### Exercise requirements
Answer these from the talk notes below.
1. What is the title of Daniel Steinberg's talk?
2. Which type of networks are used to find causal relations in data mining, according to the first paragraph?
3. What does FGSM stand for?

### Provided text
>>>
The takeaways from his talk were the use of applications of discrete mathematics in data mining of causal relations using Bayesian networks with markov probabilistic models. USing these causal relations one can be applied in non-experimental data, which contains a lot of observational datapoints and in studies where randomized control trials is not possible where these relations can act as gold standard

Speaker: Daniel Steinberg

Title: Characterizing the hidden layer representation impact of FGSM adversarial attacks

In his talk, Steinberg introduced the ideas of using adversarial examples for neural networks to learn for image classification tasks – specifically convolutional neural networks and use the principle of Fast Gradient Sign Method (FGSM) to use as an optimization of the learning loss and improve the network to handle noises in the images. Specifically the research questions were two fold - understanding the effects of image morphing (adding noise to the image so it is misclassified by the neural network) using FGSM to create perturbations to change hidden layer representations of image. The second research question was to consider patterns of activity across input image and the effect of image perturbations on the representation of the image in the hidden layers.
<<<
### Listed records
>>>
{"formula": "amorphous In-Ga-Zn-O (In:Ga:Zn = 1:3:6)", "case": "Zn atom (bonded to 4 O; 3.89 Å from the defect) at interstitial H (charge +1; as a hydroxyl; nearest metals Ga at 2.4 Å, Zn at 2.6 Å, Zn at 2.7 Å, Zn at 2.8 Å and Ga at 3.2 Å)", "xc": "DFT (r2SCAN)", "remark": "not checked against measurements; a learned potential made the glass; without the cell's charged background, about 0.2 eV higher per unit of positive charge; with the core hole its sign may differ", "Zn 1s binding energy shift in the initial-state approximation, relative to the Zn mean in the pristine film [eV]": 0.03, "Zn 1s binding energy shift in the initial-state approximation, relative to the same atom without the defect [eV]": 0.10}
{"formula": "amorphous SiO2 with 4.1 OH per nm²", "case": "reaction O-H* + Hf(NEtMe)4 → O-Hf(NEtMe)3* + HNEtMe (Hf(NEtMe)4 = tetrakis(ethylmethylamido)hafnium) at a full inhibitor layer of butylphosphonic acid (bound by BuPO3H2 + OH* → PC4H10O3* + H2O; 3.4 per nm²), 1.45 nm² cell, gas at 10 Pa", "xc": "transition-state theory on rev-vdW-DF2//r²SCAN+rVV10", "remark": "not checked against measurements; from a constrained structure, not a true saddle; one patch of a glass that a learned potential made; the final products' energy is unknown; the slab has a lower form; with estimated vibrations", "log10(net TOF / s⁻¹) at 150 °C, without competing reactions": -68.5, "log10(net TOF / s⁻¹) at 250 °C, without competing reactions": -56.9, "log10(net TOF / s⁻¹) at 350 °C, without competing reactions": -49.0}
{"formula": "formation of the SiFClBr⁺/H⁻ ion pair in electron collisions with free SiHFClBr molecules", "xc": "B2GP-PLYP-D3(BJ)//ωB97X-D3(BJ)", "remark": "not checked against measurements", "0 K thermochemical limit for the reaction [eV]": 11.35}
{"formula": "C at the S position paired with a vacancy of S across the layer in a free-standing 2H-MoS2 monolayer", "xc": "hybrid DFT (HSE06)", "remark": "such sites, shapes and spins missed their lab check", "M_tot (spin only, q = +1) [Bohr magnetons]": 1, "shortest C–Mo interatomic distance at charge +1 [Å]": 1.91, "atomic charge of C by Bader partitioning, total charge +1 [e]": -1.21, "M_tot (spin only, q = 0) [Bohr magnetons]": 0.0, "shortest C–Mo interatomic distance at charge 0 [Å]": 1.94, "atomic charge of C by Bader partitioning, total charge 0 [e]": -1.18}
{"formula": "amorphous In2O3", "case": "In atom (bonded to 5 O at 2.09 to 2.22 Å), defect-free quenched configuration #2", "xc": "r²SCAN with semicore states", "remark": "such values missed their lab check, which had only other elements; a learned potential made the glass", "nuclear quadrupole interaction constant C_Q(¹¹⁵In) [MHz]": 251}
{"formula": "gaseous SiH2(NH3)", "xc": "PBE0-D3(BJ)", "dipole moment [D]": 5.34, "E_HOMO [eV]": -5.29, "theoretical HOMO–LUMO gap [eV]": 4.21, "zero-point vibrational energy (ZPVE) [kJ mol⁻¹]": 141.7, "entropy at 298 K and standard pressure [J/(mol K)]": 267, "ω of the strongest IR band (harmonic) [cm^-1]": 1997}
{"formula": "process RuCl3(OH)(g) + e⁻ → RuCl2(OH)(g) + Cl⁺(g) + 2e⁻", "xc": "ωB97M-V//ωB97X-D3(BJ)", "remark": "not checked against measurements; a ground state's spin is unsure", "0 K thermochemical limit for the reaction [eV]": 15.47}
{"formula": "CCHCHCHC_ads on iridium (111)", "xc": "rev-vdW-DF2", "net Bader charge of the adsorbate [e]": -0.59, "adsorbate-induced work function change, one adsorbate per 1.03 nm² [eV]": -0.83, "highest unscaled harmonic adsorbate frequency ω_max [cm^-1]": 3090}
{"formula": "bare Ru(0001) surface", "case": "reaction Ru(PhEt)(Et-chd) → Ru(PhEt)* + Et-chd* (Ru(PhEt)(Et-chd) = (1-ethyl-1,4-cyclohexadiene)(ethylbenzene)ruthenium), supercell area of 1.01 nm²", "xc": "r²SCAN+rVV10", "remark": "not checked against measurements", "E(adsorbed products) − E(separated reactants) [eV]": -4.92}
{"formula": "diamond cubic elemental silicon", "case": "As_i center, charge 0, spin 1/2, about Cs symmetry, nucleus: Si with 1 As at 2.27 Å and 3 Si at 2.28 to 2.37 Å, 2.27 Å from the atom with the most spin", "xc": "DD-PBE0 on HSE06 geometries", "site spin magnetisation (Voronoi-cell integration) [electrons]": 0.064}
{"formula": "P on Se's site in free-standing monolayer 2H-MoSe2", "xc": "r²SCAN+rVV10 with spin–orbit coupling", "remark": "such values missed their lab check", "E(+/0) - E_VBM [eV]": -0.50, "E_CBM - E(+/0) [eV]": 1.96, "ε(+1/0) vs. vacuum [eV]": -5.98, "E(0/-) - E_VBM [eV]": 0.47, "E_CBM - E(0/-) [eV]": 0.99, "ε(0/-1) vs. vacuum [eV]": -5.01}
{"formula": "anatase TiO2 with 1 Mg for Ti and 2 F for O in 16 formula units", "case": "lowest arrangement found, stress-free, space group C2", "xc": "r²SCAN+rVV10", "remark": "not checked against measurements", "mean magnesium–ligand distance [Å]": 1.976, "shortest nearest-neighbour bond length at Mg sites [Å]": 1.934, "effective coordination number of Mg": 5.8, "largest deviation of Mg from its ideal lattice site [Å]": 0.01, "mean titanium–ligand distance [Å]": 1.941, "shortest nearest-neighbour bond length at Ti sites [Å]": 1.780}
<<<
>>>
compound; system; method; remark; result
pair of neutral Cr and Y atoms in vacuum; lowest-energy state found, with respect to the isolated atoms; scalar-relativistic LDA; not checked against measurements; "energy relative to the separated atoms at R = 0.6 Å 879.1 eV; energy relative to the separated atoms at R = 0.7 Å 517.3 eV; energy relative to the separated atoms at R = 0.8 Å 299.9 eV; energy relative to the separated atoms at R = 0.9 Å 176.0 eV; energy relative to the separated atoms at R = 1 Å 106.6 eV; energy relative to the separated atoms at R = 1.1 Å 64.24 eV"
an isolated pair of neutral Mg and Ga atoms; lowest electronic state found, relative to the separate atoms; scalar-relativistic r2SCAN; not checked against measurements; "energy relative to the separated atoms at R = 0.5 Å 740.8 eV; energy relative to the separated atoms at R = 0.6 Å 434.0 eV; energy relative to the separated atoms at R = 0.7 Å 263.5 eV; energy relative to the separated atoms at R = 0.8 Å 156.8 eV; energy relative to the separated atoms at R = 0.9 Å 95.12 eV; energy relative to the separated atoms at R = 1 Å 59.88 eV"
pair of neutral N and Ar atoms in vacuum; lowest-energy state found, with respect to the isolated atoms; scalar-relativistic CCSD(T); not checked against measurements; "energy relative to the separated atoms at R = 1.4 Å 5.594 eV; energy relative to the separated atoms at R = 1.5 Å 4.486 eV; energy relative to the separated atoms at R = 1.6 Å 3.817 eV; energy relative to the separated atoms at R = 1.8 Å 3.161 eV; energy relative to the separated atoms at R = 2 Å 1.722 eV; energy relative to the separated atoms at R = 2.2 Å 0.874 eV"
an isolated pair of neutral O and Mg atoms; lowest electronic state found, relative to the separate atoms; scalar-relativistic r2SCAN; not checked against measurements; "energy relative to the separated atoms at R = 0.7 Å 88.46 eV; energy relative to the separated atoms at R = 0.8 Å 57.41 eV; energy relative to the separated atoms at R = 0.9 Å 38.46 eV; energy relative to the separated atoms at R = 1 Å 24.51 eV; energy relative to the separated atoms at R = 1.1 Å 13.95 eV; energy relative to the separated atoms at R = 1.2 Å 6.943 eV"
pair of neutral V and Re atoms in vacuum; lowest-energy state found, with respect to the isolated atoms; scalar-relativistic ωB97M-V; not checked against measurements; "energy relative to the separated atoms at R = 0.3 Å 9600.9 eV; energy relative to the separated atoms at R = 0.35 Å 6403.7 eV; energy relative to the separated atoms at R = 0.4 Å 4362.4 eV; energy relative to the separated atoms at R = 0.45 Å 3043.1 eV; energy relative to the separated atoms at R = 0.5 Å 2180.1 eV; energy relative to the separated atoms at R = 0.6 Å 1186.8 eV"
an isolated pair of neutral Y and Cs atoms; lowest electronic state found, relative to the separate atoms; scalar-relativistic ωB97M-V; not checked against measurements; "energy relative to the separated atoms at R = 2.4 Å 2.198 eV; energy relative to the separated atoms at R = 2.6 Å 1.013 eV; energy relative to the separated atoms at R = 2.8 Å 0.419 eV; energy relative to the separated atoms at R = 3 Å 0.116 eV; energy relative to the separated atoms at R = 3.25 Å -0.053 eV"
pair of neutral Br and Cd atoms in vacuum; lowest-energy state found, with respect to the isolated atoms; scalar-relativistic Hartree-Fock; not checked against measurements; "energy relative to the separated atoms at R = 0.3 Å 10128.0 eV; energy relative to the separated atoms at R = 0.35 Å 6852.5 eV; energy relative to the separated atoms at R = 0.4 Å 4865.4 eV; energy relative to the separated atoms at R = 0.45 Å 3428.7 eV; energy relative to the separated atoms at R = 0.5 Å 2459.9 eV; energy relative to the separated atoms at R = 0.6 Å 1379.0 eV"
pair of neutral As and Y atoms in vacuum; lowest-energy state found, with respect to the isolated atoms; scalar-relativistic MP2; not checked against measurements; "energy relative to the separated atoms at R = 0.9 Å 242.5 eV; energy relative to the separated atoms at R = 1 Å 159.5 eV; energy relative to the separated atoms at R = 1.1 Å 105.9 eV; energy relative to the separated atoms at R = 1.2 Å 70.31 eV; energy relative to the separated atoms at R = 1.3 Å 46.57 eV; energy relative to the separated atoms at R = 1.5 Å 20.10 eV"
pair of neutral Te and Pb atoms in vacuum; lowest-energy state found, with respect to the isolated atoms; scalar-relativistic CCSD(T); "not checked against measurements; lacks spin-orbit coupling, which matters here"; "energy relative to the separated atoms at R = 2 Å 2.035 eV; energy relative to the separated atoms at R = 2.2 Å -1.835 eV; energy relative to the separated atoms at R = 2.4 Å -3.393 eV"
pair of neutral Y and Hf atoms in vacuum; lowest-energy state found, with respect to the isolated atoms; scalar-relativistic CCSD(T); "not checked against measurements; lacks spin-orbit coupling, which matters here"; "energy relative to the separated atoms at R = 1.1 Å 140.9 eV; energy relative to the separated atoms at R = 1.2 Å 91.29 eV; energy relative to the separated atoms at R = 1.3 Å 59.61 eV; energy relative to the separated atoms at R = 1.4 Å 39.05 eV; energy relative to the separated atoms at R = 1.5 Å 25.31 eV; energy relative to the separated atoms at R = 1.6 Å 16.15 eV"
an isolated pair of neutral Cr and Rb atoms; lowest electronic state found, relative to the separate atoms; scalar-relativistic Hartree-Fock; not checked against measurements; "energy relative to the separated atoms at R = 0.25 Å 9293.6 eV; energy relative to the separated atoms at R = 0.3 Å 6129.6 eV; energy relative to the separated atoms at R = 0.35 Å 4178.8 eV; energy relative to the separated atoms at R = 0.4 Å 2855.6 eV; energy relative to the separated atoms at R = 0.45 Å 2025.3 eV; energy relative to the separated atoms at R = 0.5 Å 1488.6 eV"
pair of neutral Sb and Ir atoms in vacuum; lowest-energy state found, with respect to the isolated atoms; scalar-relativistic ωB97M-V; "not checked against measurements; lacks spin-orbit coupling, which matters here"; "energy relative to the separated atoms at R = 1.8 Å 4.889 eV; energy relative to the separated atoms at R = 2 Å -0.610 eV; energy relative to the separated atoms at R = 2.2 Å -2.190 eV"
<<<
### Exercise response
1. Characterizing the hidden layer representation impact of FGSM adversarial attacks
2. Bayesian networks
3. Fast Gradient Sign Method